### [Instructions for the task]
Repeat exactly, and only, the lines below starting at the line that contains "revTPSS (VASP) | 10×10×10 | not given" and ending at the line that contains "One run is the", inclusive of both.

(The input Opens)

MgIrCuGa (F-43m)

This crystal was built from MgPtCuIn (F-43m) by replacing In by Ga, then replacing Pt by Ir.

Structure relaxed by r2SCAN in our DFT code. Relaxed separately: the hybrid HSE06 (our DFT code), PBEsol (VASP) and rVV10+SOC (our DFT code).

Computing times, on virtual CPUs of a shared AMD EPYC server
Method | k-points | One run
r2SCAN (our DFT code) | 10×10×10 | 33 s on 1 CPU
r2SCAN (VASP) | 10×10×10 | not given
PBEsol (VASP) | 10×10×10 | not given
rVV10+SOC (our DFT code) | 10×10×10 | 40 s on 1 CPU
revTPSS (VASP) | 10×10×10 | not given
HSE06 (our DFT code) | 8×8×8 | 58 s on 2 CPUs
HSE12s (our DFT code) | 8×8×8 | 69 s on 2 CPUs
RPA@r2SCAN (VASP) | n/a | not given
One run is the wall time to compute the 4-atom cell from scratch, at fixed geometry with those k-points, plus any analysis of its bands, orbitals and charges, which differs between methods. The RPA's time for a cell covers about twenty starts of its program, on the primitive cell and several k-meshes, which count as one run.

The Fermi velocity is from interpolated bands, which at times puts it 10 to 20% too low. HSE06 tends to make a metal's bands too wide and its moments too large, so a GGA is often nearer to measurement. The density of states is a broadened average over interpolated bands, and can be 20% or more from the value at the Fermi level itself.

The crystal is cubic (F-43m). Its primitive cell in extended XYZ format, in Å:
4
Lattice="0 3.0375 3.0375 3.0375 0 3.0375 3.0375 3.0375 0" pbc="T T T"
Mg 0 0 0
Cu 1.519 1.519 1.519
Ga 3.038 3.038 3.038
Ir 4.556 4.556 4.556

Property | Method and value
Formation energy (eV/atom) | r2SCAN gives −0.311, HSE06 gives −0.362, PBEsol gives −0.282, rVV10+SOC gives −0.240
Volume per atom (Å³) | r2SCAN gives 14.01, HSE06 gives 14.18, PBEsol gives 13.93, rVV10+SOC gives 14.73
Bulk modulus (GPa) | HSE06 gives 144, PBEsol gives 151, rVV10+SOC gives 128
Density of states at E_F (states/eV per atom) | r2SCAN gives 0.35, HSE06 gives 0.30, PBEsol gives 0.37, rVV10+SOC gives 0.40
Shear modulus (GPa) | HSE06 gives 36, PBEsol gives 31, rVV10+SOC gives 24
Highest phonon at Γ (cm⁻¹) | r2SCAN gives 318, HSE06 gives 312, PBEsol gives 319, rVV10+SOC gives 296
Mean Fermi velocity (10⁵ m/s) | r2SCAN gives 8.3, HSE06 gives 9.8, PBEsol gives 7.9, rVV10+SOC gives 7.2

It has no band gap in r2SCAN. It has none in HSE06 or HSE12s either.

At 0 K, r2SCAN finds no imaginary vibration at the zone centre. The RPA's numerical error is about 5 meV per atom in a crystal with a clear gap and 15 in one without, or at times three times that, so it doesn't resolve smaller differences. In RPA@r2SCAN (VASP), at the r2SCAN geometry, this crystal's formation energy from the elements is −0.313 eV/atom.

Trigonal Ca3RhCrO6 from first principles

The starting structure is that of Ca3RhFeO6 (R-3c), with Fe replaced by Cr.

VASP relaxed the atoms and the lattice in PBE+U, with PBE PAW potentials (O, Ca_pv, Cr_pv, Rh_pv), a 520 eV cutoff, Gaussian smearing of 0.05 eV, U = 3.7 eV on Cr d and 4×4×4 k-points along the computed cell's own vectors. r2SCAN was run once at that geometry, with no U, from the same starting spins. Its potential for Cr has the 3p shell in the core. The spins are collinear and spin–orbit coupling is left out, so no moment has an orbital part. An atom's moment is the part within a sphere round it, so the atoms' moments needn't add up to the cell's. In a test, such moments on V to Ni lay typically 0.2 to 0.4 μB from measured ordered moments. In a test, a search of spin orders like the one below ended with antiparallel spins for three in four known antiferromagnets, and with parallel ones for seven in eight ferromagnets.

Computing times, on virtual CPUs of a shared Intel Xeon server
Method | k-points | Work | Runs | Total CPU time
PBE+U (VASP) | 4×4×4 | 1 cell of 22 atoms, relaxed | 4 | 82 min
r2SCAN (VASP) | 4×4×4 | 1 cell of 22 atoms, fixed geometry | 1 | 37 min
A total includes any relaxation, mostly from another method's geometry, and further runs for band edges, spin states, other properties or references, whose cells and meshes can differ.

The PBE+U formation energy is against the pure elements, each relaxed by the same method but with no U on Cr. It includes the fitted corrections of Wang et al. (2021) that the Materials Project uses: −0.687 eV for each O and −1.999 eV for each Cr. In a test on known compounds, such values lay typically 0.05 eV per atom from measured enthalpies, and over 0.18 in one case of ten. It doesn't show whether the crystal is stable against other compounds.

The crystal is trigonal (R-3c). Its 22-atom cell in JSON:
{"lattice_angstrom": [[4.585, 2.6471, 3.6629], [-4.585, 2.6471, 3.6629], [0.0, -5.2943, 3.6629]], "species": ["O", "O", "O", "O", "O", "O", "O", "O", "O", "O", "O", "O", "Ca", "Ca", "Ca", "Ca", "Ca", "Ca", "Cr", "Cr", "Rh", "Rh"], "fractional": [[0.301, 0.968, 0.0948], [0.0948, 0.301, 0.968], [0.968, 0.0948, 0.301], [0.4052, 0.532, 0.199], [0.532, 0.199, 0.4052], [0.199, 0.4052, 0.532], [0.699, 0.032, 0.9052], [0.9052, 0.699, 0.032], [0.032, 0.9052, 0.699], [0.5948, 0.468, 0.801], [0.468, 0.801, 0.5948], [0.801, 0.5948, 0.468], [0.6173, 0.8827, 0.25], [0.25, 0.6173, 0.8827], [0.8827, 0.25, 0.6173], [0.3827, 0.1173, 0.75], [0.75, 0.3827, 0.1173], [0.1173, 0.75, 0.3827], [0.25, 0.25, 0.25], [0.75, 0.75, 0.75], [0.0, 0.0, 0.0], [0.5, 0.5, 0.5]]}

Spin moments in μB, in the same order of atoms:
PBE+U: −0.02 −0.02 −0.02 −0.02 −0.02 −0.02 0.02 0.02 0.02 0.02 0.02 0.02 0.00 0.00 0.00 0.00 0.00 0.00 2.96 −2.96 0.00 0.00
r2SCAN: 0.00 0.00 0.00 0.00 0.00 0.00 0.00 0.00 0.00 0.00 0.00 0.00 0.00 0.00 0.00 0.00 0.00 0.00 2.87 −2.87 0.00 0.00

Net spin moment of the 22-atom cell: PBE+U gives 0.00 μB, r2SCAN gives 0.00 μB
Formation energy: PBE+U gives −2.604 eV/atom
Volume: PBE+U gives 12.12 Å³ per atom

In PBE+U the state given has antiparallel spins that cancel, and a gap at the computed k-points. Its spins started with sizes of 4 μB on Cr. The crystal was first relaxed from a start with parallel spins, and one other pattern of signs was then tried at that geometry. That lay 5 meV per atom of Cr below the first state, so it was relaxed in its turn and is the one given. The first had parallel spins, with a net moment of 6.00 μB for this cell. So small a difference leaves the true order open. The relaxation kept the symmetry of the atoms and their starting spins. Any distortions of under 0.02 Å were then averaged out.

(The input Closes)

### [Answer to the exercise]
revTPSS (VASP) | 10×10×10 | not given
HSE06 (our DFT code) | 8×8×8 | 58 s on 2 CPUs
HSE12s (our DFT code) | 8×8×8 | 69 s on 2 CPUs
RPA@r2SCAN (VASP) | n/a | not given
One run is the wall time to compute the 4-atom cell from scratch, at fixed geometry with those k-points, plus any analysis of its bands, orbitals and charges, which differs between methods. The RPA's time for a cell covers about twenty starts of its program, on the primitive cell and several k-meshes, which count as one run.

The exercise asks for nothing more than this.